### TASK DESCRIPTION
Answer these questions from the forum post on boundary conditions for the heat equation.
(a) What is the radius of the sphere?
(b) What value does R(1) have in the eigenvalue problem?
(c) Which change of variable turns the eigenvalue problem into $X''-\mu X = 0$?

### PASSAGE
# What are the boundary conditions?

• August 27th 2009, 10:47 AM
bigdoggy
What are the boundary conditions?
Consider the heat equation in a radially symmetric sphere of radius unity:
$u_t = u_{rr}+{2 \over r}u_r \ for \ (r,t) \in (0,1) x (0,\infty)$
with boundary conditions $\lim_{r \rightarrow 0}u(r,t) < \infty ; \ u(1,t)=0\ for \ t >0$

Now, using separation of variables $u=R(r)T(t)$ leads to the eigenvalue problem $rR''+2R'-\mu rR=0 \ \ with \ lim_{r \rightarrow 0}R(r) < \infty \ and \ R(1)=0$

Then using the change of variable $X(r)=rR(r)$this becomes $X''-\mu X = 0$

Now to find all the eigenvalues I need to know what the boundary conditions are, and from the info above, how do I determine the sets of boundary conditions to use to find the eigenvalues $\mu_n$??

### INFORMATION SHOWN
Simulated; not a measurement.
{"formula": "KSb2O4H2Te2", "space_group": "R-3", "property": "refractive index and optical absorption", "method": {"name": "r²SCAN by independent particles, moved to HSE06's gap, without excitons, local fields, phonons or spin–orbit coupling", "program": "dft", "known_error": "In our tests on 54 crystals with direct gaps over 1.2 eV, it missed the refractive index measured below the gap by 3% on average, while Abbe numbers were about a quarter too high, and absorption near the edge was often only half the measured."}, "notes": ["Local fields, which are strong in a molecule or a molecular ion, would lower the index most along its bonds, and can halve the birefringence. If p, d or f levels of Sb and Te form a band edge, spin–orbit coupling mixes them, which can brighten a weak or forbidden transition, though not one that parity forbids, and can shrink the spread between polarisations.", "Coordinates of k are in the reciprocal axes of the conventional cell.", "The remaining notes are on the crystal's structure and ground state.", "With spin–orbit coupling a gap in r²SCAN is usually too narrow, so it needn't be nearer the real one than the gap without."], "caution": "Some of these results are doubtful; see the notes after them.", "values": {"refractive_index_at_long_wavelengths": 3.11, "electronic_permittivity": 9.7, "refractive_index_at_589_nm": 3.01, "refractive_index_at_589_nm_by_polarisation": {"across c": 3.05, "along c": 2.93}, "birefringence_at_long_wavelengths": 0.126, "birefringence_at_589_nm": 0.124, "abbe_number": null, "onset_of_direct_absorption_at_1_per_μm_eV": 1.13, "onset_above_band_gap_eV": 0.15, "onset_of_direct_absorption_at_10_per_μm_eV": 1.45, "direct_absorption_at_589_nm_per_μm": 32, "efficiency_of_an_ideal_solar_cell_0.5_μm_thick_by_direct_absorption_percent": 27.9}, "structure": {"cell": {"a": 27.631, "c": 5.741}, "sites": [["K", "18f", 0.0369, 0.1424, 0.2225], ["Sb", "18f", 0.0172, 0.8025, 0.2598], ["Sb", "18f", 0.0952, 0.5604, 0.4248], ["O", "18f", 0.0288, 0.0818, 0.6661], ["O", "18f", 0.0493, 0.1846, 0.7575], ["O", "18f", 0.052, 0.8603, 0.0099], ["O", "18f", 0.0517, 0.86, 0.5104], ["H", "18f", 0.0046, 0.9364, 0.432], ["H", "18f", 0.0356, 0.12, 0.6976], ["Te", "18f", 0.0129, 0.6294, 0.3859], ["Te", "18f", 0.0202, 0.4627, 0.013]], "relaxed_in": "r²SCAN", "starting_structure": "a calculated one from the Materials Project"}, "ground_state": {"method": "r²SCAN", "program": "dft", "energy_above_hull_meV_per_atom": 0, "magnetic_order": "none"}, "notes_on_the_results": {"notes": ["Every transition is moved up by 0.28 eV, which makes the least direct gap 0.98 eV, as in HSE06. That is also its band gap.", "The transition across r²SCAN's least direct gap, at the zone-boundary point k = (0, 1, 0.5), is weak: its Kane energy 2|p|²/m is 0.48 eV, as a mean over polarisations (0.72 across c and 0.00 along c). That is summed over the 2 transitions within about 0.03 eV of the lowest. The first transition at that point whose mean Kane energy is 1 eV or more lies 0.49 eV higher.", "Some polarisation reaches 1 per μm at 1.07 eV, and at 1.21 eV all of them do, a spread of 0.14 eV. By axis, it is first reached at 1.07 eV across c and 1.21 eV along c.", "Up to 8 eV, the mean ε₂, smoothed by 0.1 eV, has peaks of 10 at 1.9 eV and 9.1 at 3.0 eV.", "Light of 589 nm lies above the direct gap, so the index there is the real part of a complex one, which we haven't tested and which can change fast with the wavelength. The mean index doesn't rise from 656 nm to 486, where it is 3.70 and 2.31, so it has no Abbe number.", "Sunlight (AM1.5G) offers 49.4 mA/cm² above the band gap of 0.98 eV, of which a film 500 nm thick on a mirror, with no reflection at its front, absorbs 44.1. With only the radiative loss of a perfect absorber with that gap, a film's efficiency would be 27.9%.", "Spin–orbit coupling, which is left out, narrows the least direct gap by 0.17 eV, and may move the onsets by as much.", "The onsets share the error of HSE06's gap. In our tests on 27 semiconductors to which it gave under 1 eV, HSE06 missed the measured gap by 0.2 eV on average.", "The remaining notes are on the crystal's structure and ground state.", "The ground state's band edges weren't searched for again with spin–orbit coupling, so its gap with that may be too wide.", "At its size, the gap in r²SCAN is typically 20 to 40% too narrow, by our tests, and can be under half the real one."]}, "run_times": {"this_property": ["HSE06 single point with band energies (66 atoms, 5 k-points, bands at 4 k-points): 2.6 min on 32 vCPUs (Intel Xeon).", "r²SCAN single point with independent-particle optics (66 atoms, 28 k-points, 535 bands, k·p interpolation between the k-points): 2.2 min on 16 vCPUs (Intel Xeon).", "r²SCAN single point with independent-particle optics (66 atoms, 28 k-points, 1 k-point for the optics, 90 empty bands): 84 s on 16 vCPUs (Intel Xeon).", "Together these used 2.3 vCPU-hours."]}}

### RESULT OF THIS TASK
(a) The radius is unity.
(b) $R(1)=0$
(c) $X(r)=rR(r)$